More fundamentally, platforms do not just connect content, advertisers, and end-users based
on these traditional demographic categories, but based on these completely new categories
that emerge from the data. Hallinan and Striphas make a remark on this. When they examined
the participating teams of the Netflix Prize, they noticed that they stopped looking at personal
demographic information as a useful way to recommend content. It was too crude; it was not
precise enough, they argued. This is contrary to the conventional wisdom of marketing, in
which the starting point is always the demographic characteristics (gender, race, age, and so
on). The participating teams were much more focused on a wide variety of other signals,
which they tried to compute through new algorithms.
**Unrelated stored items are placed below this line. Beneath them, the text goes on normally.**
Calculated properties

formula, symmetry, case, functional, remark, result
CsAgBr2Cl, I4/mmm, "neutral Br-on-Ag antisite (4-fold site), 30-atom host supercell", DFT-LDA, doubtful, net spin moment of the cell 0.018 μB
HgSb2SeSCl2, Cm, -, r²SCAN, -, formation energy -0.5 eV/atom
W3MoS6Te2, P-6m2, "neutral Te-site vacancy, 36-atom supercell, referenced to the pure elements", PET-OMat-S (machine-learned potential), doubtful: it includes the strain energy of another functional's geometry, formation energy 1.0 eV
Y2PtIn, -, "(110) film, ca. 10 Å thick, in the ordered crystal's own setting, outermost In sites occupied by Ga", r²SCAN, -, density of states within about 0.2 eV of the Fermi level 0.591 states/eV per atom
- MgCu2HfTe4 (space group I-42m, no. 121), ε_biax = -2% in the (001) plane: r2SCAN (remark: doubtful) static dielectric constant 10.9
- Cs2TaSCl5 (space group I4mm, no. 107): r2SCAN static dielectric constant 5.9
- Zn6SeS5 (space group P31m, no. 157): r2SCAN static dielectric constant 8.6
- BGa3Al4N8 (space group P3m1): PBEsol static dielectric constant 12.8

{"compound": "cubic Mg₂Ge", "method": "PBE", "a [Å]": 6.420, "observed": "a = 6.38 Å (antifluorite, 298 K)"}
{"compound": "ZnSnN2", "space_group": "R3m", "system": "O substituting for N (next to 3 Sn and 1 Zn), 1 in 14", "method": "r2SCAN", "a [Å]": 3.410, "length of lattice vector c [Å]": 16.42, "doped-site bond distance d_avg, averaged over the 4 nearest neighbours [Å]": 2.188, "lattice volume change on a per-atom basis [%]": 1.093}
Simulation summary

compound & space group & method & remark & effective mass of electrons [m0] \\
\hline
Mg2MnI6 & C2/m & r2SCAN+rVV10 & doubtful & 1.32 \\
CaLa2ZrO6 & R3 & r²SCAN & doubtful & 1.44 \\
MgGa2SnN4 & Pmm2 & TASK & - & 0.19 \\
AgAl3P2Se2 & P-4m2 & r2SCAN+D3(BJ) & - & 0.40 \\
SbInF6 & R-3 & GGA-PBEsol & - & 0.58 \\
K2SbBr5 & C2 & r2SCAN+D3(BJ) & - & 0.51 \\
RbKNaTaSe4 & I-4 & GGA-PBEsol & - & 1.04 \\
Mg2HgZn3Te6 & P3m1 & GGA-PBEsol & - & 0.08 \\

A 13-minute video produced by the Wallstreet Journal “How TikTok’s Algorithm Figures
You Out” is about TikTok creating personalized categories based on an individual’s
particular interests and moods and how these are derived from tracking the viewing habits of
users. This then leads to personalized genres and fragmentation of audiences. The video also
points to the danger of users disappearing in rabbit holes of evermore extreme content.

User Practices
This week’s readings argue that users are not just data points but also have agency; they can
influence what happens and doing so with purpose, with a particular objective in mind.

Data fans reveals how users can play a role in data systems. Zhang and Negus (2020)
describe a data fan as follows: “A data fan understands how their online activities are
monitored and tracked to produce metrics that quantify variables measuring the popularity of
performers; semantic information cataloguing the meanings associated with performers; and

, sonic data that register the most frequently accessed musical characteristics of tracks. Data
fans adopt individual and collective strategies to deliberately intervene and to influence the
statistical, sonic, and semantic data collected by and reported on digital platforms and social
media. Fans recognize their importance as data and use this to benefit the musicians or idols
they are following, and to enhance their sense of achievement and agency” (494). Central to
these efforts are music charts in which data fans are concentrated on particular artists.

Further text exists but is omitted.